Nearly 40,000 people turned up for the first ever Tiny House Jamboree earlier this month in Colorado Springs, Colorado, for a taste of what it would be like to live in a house with a footprint no bigger than 400 square feet.
9News, a Colorado NBC affiliate, reported that visitors represented all 50 states and 10 countries. The three-day weekend festival also drew 22 professional builders who specialize in these diminutive designs.
Long lines queued up at houses as small as 100 square feet as people waited their turns to get into buildings big enough for only two or three at a time.
Interest seems to be growing in the tiny house movement, either because buyers want something less expensive than a conventionally sized home or because tiny houses are more attractive environmentally. Appearances by tiny house advocates on Oprah, CNN, and HGTV shows have helped spread the word.
“In the last couple of years there has been a big uptick in the idea of just being free,” said Lane Van Horn, a tiny house builder with Stoke Collective. “There’s been a really big shift to just smaller, more simple living.”
Shedding unnecessary possessions is another draw, but Van Horn admitted the lifestyle isn’t for everyone.
“It’s not as easy as just shifting places,” he told the television station. “It’s a whole lifestyle shift. It’s the whole idea of choosing what you do need and what you don’t need to survive.”
Lots of people are just plain curious
Writing in The New Yorker, Vauhini Vara said that she expected to find thousands of “rabid” evangelists for the tiny-house movement when she attended the jamboree.
“Instead, I found that many of the tens of thousands of people at the jamboree were like me: curiosity-seekers who live in normal-sized houses or apartments and were there, it seemed, mostly to reinforce their own sense that living in tiny houses was sort of weird,” she wrote.
Vara toured a 173-square-foot home designed to house a family of four.
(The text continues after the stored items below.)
DFT results

Q: What does r²SCAN give for HfZr2VN4 (No. 156)?
A: The atomic volume is 11.1 Å³/atom.

Q: What does PBEsol+D3(BJ) give for chalcopyrite silver gallium sulfide?
A: The formation enthalpy is -0.58 eV/atom.
Experiment gives it a formation enthalpy of -302.8 kJ/mol (298 K, EMF).

Q: What does HSE give for MgY3N (No. 221) (-3% biaxial strain in the (001) plane)?
A: The energy difference ΔE with respect to the unstrained lattice is 19.62 meV per atom and the direction-averaged in-plane stress σip (positive for tension) is -5.073 GPa.

Task: estimate the LDA result for ZnBiI (No. 63) (-0.8% uniaxial strain along [001]).
Answer: energy difference ΔE with respect to the unstrained lattice 0.145 meV per atom and applied uniaxial stress (σ > 0 for tension) -0.155 GPa

Task: estimate the r²SCAN result for InAl3AsP3 (No. 160).
Answer: formation enthalpy -0.61 eV/atom

Q: What does MACE-MPA-0 (machine-learned potential) give for Cd2InPN4 (No. 31)?
A: The formation enthalpy is -0.08 eV/atom.

Task: estimate the mBEEF result for Cs2CdO2 (I4/mmm) (on the lattice of Rb2CdO2).
Answer: computed energy band gap 2.33 eV

Q: What does GGA-PBEsol give for BaLuO6I (No. 149)?
A: The bulk modulus B is 80 GPa.

Q: What does LDA (VWN) give for NbNi4 (No. 87)?
A: The near-Fermi-level density of states (DOS, window half-width ≈ 0.2 eV) is 1.160 states/eV per atom.

Q: What does GGA-PBEsol give for TaW (No. 227)?
A: The bulk modulus B is 265 GPa.

Task: estimate the r²SCAN result for ScGe2SbSeS4 (No. 8).
Answer: atomic volume 24.0 Å³/atom

Task: estimate the EAM (force field) result for Ta6AgAu3 (No. 38) (remark: doubtful: it relaxed to a cell whose proportions differ from the given one's by over 8%).
Answer: Hill-averaged shear modulus GH 44.41 GPa, VRH-averaged elastic modulus E 121.5 GPa, maximum zone-centre phonon frequency ω_max of the modelled cell 160.3 1/cm, ΔE_mix vs. I4/mmm Ta3Au2 and I4/mmm Ta3Ag2 -5.822 meV per atom, Poisson's ratio (Voigt–Reuss–Hill average) 0.368 and vL (polycrystal) 3.612 km s⁻¹

Task: estimate the DD-r2SCANH result for Ag2Al2Se2TeS (No. 1).
Answer: computed energy band gap 2.76 eV

Task: estimate the LDA result for Ti3Cu (No. 225) (remark: doubtful).
Answer: formation enthalpy 0.06 eV/atom

Q: What does r2SCAN+SOC give for CoGe2 (Cmce) (+0.75% biaxial strain in the (001) plane)?
A: The computed energy band gap is 0.00 eV.
Experimentally, unstrained CoGe2 (phase not stated) has a band gap of 0 eV (metallic, no gap).

Q: What does r²SCAN give for ordered Sr0.5Ca0.5N2 (No. 5) (-1% uniaxial strain along [010])?
A: The near-Fermi-level density of states (DOS, window half-width ≈ 0.2 eV) is 0.432 states/eV per atom, the energy difference ΔE with respect to the unstrained lattice is 0.258 meV per atom and the applied uniaxial stress (σ > 0 for tension) is -0.717 GPa.

Q: What does r²SCAN give for MoInZn2 (No. 123)?
A: The atomic volume is 17.2 Å³/atom.

Q: What does SCAN give for HfW2NbSi4 (Pmm2) (remark: doubtful: it includes the strain energy of another functional's geometry)?
A: The formation enthalpy is -0.14 eV/atom.

Task: estimate the GGA-PBEsol result for RbLi2ScSb2 (No. 164).
Answer: mh* (harmonic average over directions) 0.320 m0, Hill-averaged shear modulus GH 20.02 GPa, VRH-averaged elastic modulus E 48.89 GPa, elastic stiffness constant C11 74.01 GPa and elastic stiffness constant C12 19.57 GPa

Q: What does r2SCAN+D3(BJ)-ATM give for KMgCuS2 (No. 13) (+4.5% shear strain between [001] and [010])?
A: The computed energy band gap is 2.76 eV.

Q: What does r²SCAN give for CaTiF6 (Fm-3m)?
A: The average electronic part of the relative permittivity is 2.050, the isotropically averaged refractive index n(λ → ∞) is 1.432 and the birefringence n∥ − n⊥ relative to the optic axis is 0.000.

Q: What does r²SCAN give for KCaP (No. 129)?
A: The density is 2.256 g/cm3, the average distance from each atom to its closest neighbor is 2.931 angstrom, the a-axis lattice constant is 4.390 angstrom, the c-axis lattice parameter is 8.412 angstrom and the mean distance between the potassium site and the 12 closest atoms is 3.404 angstrom.

Task: estimate the LDA result for Ge3S3Se2Te (No. 156).
Answer: near-Fermi-level density of states (DOS, window half-width ≈ 0.2 eV) 0.358 states/eV per atom

Q: What does DD-RSH-CAM give for Li3Sr3P2Sb (P-62m)?
A: The computed energy band gap is 1.78 eV.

In the main room, there was a Murphy bed that retracted into a wall when not in use and another bed in a loft reached by a ladder. Salespeople and builders were enthusiastic, but Vara also touched on two challenges for tiny houses.
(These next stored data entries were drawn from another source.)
Within CHGNet 0.3.0 (machine-learned potential), Ni2PdPtV2 (Pmm2, orthorhombic) ((100) biaxial strain, ε∥ = -1.5%, ε⊥ = 0) (remark: without LO-TO splitting) is found to have a highest phonon wavenumber at q = 0 (without LO–TO splitting) of 239 cm-1.
Within optB86b-vdW, PdZn7 (Fm-3m, cubic) is found to have a cell volume per atom of 14.2 Å3/atom.
Within r²SCAN+rVV10, Ge3S5Se (Cm, monoclinic) is found to have a cell parameter a of 13.33 Å, a lattice parameter b of 3.444 Å, a cell length c of 8.428 Å, a mass per unit volume of 4.136 g cm⁻³, a mean nearest-neighbor separation of 2.413 Å and an angle between the a and c axes of the conventional cell of 108.5 °.
Within DFT (r2SCAN), CuOTeY (P4/nmm, tetragonal) (remark: doubtful: two programs disagree under PBEsol) is found to have a ne − no of -0.196.
Within hybrid DFT (HSE06), ordered TiSi0.5Sn0.5 (I-4m2, tetragonal) (lattice parameters set to Ti2AlSn values) (remark: without LO-TO splitting) is found to have a highest phonon wavenumber at q = 0 (without LO–TO splitting) of 281 cm-1.
AlBa2NbO6 (P4/mmm, tetragonal) was studied in DFT-PBEsol, where its E_f equals -3.05 eV/atom.
Within WC, Y2Sc6N (Fm-3m) is found to have an electronic DOS in a window of about ±0.2 eV centered on the Fermi energy of 1.627 states/eV per atom.
Within DFT (LDA), TiTa2W3 (P-3m1) is found to have a theoretical bandgap of 0.00 eV.
GaB2N2P (I-4m2) (-1.5% biaxial strain in the (110) plane, other dimensions held) was studied in SCAN, where its total energy per atom referenced to zero strain equals 7.944 meV per atom and its avg. in-plane stress (+ = tension) equals -8.670 GPa.
C3Lu2N6 (R32, rhombohedral) (under biaxial strain of +2.25% in the (10-10) plane) was studied in DFT (r2SCAN), where its cell volume per atom equals 15.3 Å3/atom. When unstrained C3Lu2N6 (R32) is measured, the volume is 15.16 Å³/atom (293 K, diffraction).
Within HISS+SOC, AuCa2P2Pt (P-6m2, hexagonal) ((001) biaxial strain, ε∥ = +4.5%, ε⊥ = 0) is found to have a theoretical bandgap of 0.00 eV.
Within vdW-DF2, Al3NP2 (Imm2, orthorhombic) is found to have a lowest Γ-point phonon frequency excluding acoustic modes (imaginary reported as negative) of 164.4 cm-1.
Within SevenNet-l3i5 (machine-learned potential), MgHgTe2 (Pmn21) (remark: without LO-TO splitting) is found to have a highest phonon wavenumber at q = 0 (without LO–TO splitting) of 205 cm-1.
Hf2Te6Ti (P-3m1, trigonal) was studied in HSE06+D3(BJ), where its E_f equals -0.93 eV/atom.
Within DFT-PBEsol, AgCdCuSe2SiTe2 (P1, triclinic) is found to have a cell volume per atom of 25.9 Å3/atom.
Ga4HfMo2Ti5 (C2/m, monoclinic) ((001) biaxial strain, ε∥ = +2.4%, ε⊥ = 0) was studied in DFT (r2SCAN), where its mean nearest-neighbor separation equals 2.745 Å, its shortest Hf–X distance (X in the first shell) equals 2.755 Å and its largest Hf–ligand distance in the first coordination shell equals 3.495 Å.
Within hybrid DFT (HSE06), hexagonal WC (P-6m2) (+3% biaxial strain in the (11-20) plane, other dimensions held) is found to have a theoretical bandgap of 0.00 eV. When unstrained WC (P-6m2) is measured, the band gap is 0 eV (a metal, no gap).
Within DFT (r2SCAN), Br6HgInK (P312, trigonal) (remark: doubtful) is found to have a harmonic average of the effective mass of holes over crystal directions of 2.751 m₀.
Within DFT (r2SCAN), ZrNi6Al (P4/mmm) (at 8 GPa) is found to have a cell parameter a of 3.617 Å, a cell length c of 6.984 Å, a mass per unit volume of 8.547 g cm⁻³, a mean nearest-neighbor separation of 2.469 Å, a shortest Al–X distance (X in the first shell) of 2.439 Å and a largest Al–ligand distance in the first coordination shell of 2.558 Å.
Ag3W (Pmmm, orthorhombic) was studied in DFT (r2SCAN) (remark: without LO-TO splitting), where its highest phonon wavenumber at q = 0 (without LO–TO splitting) equals 179 cm-1.
TaPt2 (Immm) was studied in PET-MAD-S 1.6 (machine-learned potential), where its lowest Γ-point phonon frequency excluding acoustic modes (imaginary reported as negative) equals 101.6 cm-1.
ordered W0.5Mo0.5Si (Imm2, orthorhombic) was studied in rMS-RPBEl, where its electronic DOS in a window of about ±0.2 eV centered on the Fermi energy equals 0.364 states/eV per atom and its mean Fermi velocity ⟨vF⟩ equals 4.461 10⁵ m/s.
HgPdTi4 (P4/mmm, tetragonal) (lattice parameters set to Zr4PdHg values) was studied in SevenNet-l3i5 (machine-learned potential) (remark: without LO-TO splitting), where its highest phonon wavenumber at q = 0 (without LO–TO splitting) equals 212 cm-1.
CuGaHf (P-6m2, hexagonal) was studied in DFT-PBEsol, where its Debye temperature from elastic constants equals 367.4 K.
Ag2CaZn2 (I4/mmm, tetragonal) was studied in SG4, where its bulk modulus equals 67 GPa.
In2IrMg4Pd (P-6m2, hexagonal) (lattice parameters set to Mg4IrNiIn2 values) was studied in hybrid DFT (HSE06), where its electronic DOS in a window of about ±0.2 eV centered on the Fermi energy equals 0.425 states/eV per atom.
Within DFT-PBEsol, AlCu (P6/mmm, hexagonal) (lattice parameters set to NiAl values) is found to have a lowest Γ-point phonon frequency excluding acoustic modes (imaginary reported as negative) of 47.71 cm-1.
Se2Zr (R-3m, rhombohedral) was studied in r²SCAN+rVV10 (remark: without LO-TO splitting), where its highest phonon wavenumber at q = 0 (without LO–TO splitting) equals 250 cm-1.
AgI5Li4 (R3m, rhombohedral) was studied in r²SCAN+D3(BJ), where its harmonic average of the effective mass of holes over crystal directions equals 0.780 m₀.
Within DFT-PBEsol, Co2RuSi2 (I4/mmm, tetragonal) (under biaxial strain of +2% in the (001) plane) is found to have an electronic DOS in a window of about ±0.2 eV centered on the Fermi energy of 1.139 states/eV per atom, a spin polarisation near the Fermi level of -30.29 %, a largest on-site spin moment of 0.541 Bohr magnetons, a total energy per atom referenced to zero strain of 3.741 meV per atom and an avg. in-plane stress (+ = tension) of 3.292 GPa.
ZrNbAl4 (F-43m) was studied in DFT-PBEsol (remark: without LO-TO splitting), where its highest phonon wavenumber at q = 0 (without LO–TO splitting) equals 524 cm-1.
CaFO (C2/m, monoclinic) was studied in LMBJ, where its theoretical bandgap equals 6.64 eV.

One is that many local jurisdictions don’t allow them as permanent living quarters because they are on wheels, and are thus considered to be RVs, or because they don’t meet certain provisions of local building codes.
Just as challenging is a cultural bias in favor of bigger dwellings. In another New Yorker article in 2011, Alec Wilkinson said the rise of the tiny-house movement was based in part on the rhetoric that big houses were wasteful “debtors’ prisons” while little houses were “luxurious” because their owners could live there debt-free and spend more time enjoying themselves.
But, Vara points out, once the U.S. economy began to recover, the size of newly built houses started to go up again. Nearly half of all single-family homes built last year had four or more bedrooms, while the median size was 2,453 square feet.
Saving money is key, but life can be hard
Maine’s National Public Radio affiliate recently aired a report on Mainers living in tiny houses, including one couple who found it was cheaper to build a tiny house than it was to buy and renovate an old home. Their $75,000 mortgage covered the land, building, and all site work.
Ben and Sarina Speed of Franklin, Maine, lived with their two home-schooled children in a house measuring just 640 square feet, but then expanded it to about 1,000 square feet when it proved too cramped.
“We’re home for huge chunks of the day and we need to play and do our projects and not be right in each others’ faces all the time,” Sarina Speed told MPBN. “I think if I had designed the house slightly differently back when we first built it I wouldn’t necessarily have to add on. But hindsight is 20/20.”
Jake Ryan, a Portland, Maine, architect, gave up living in a tiny house for another reason — missing a sense of community.
“I moved out of my tiny house because it was lonely,” he said. “And I missed people. You know, ‘hermit poet’ only lasts so long.”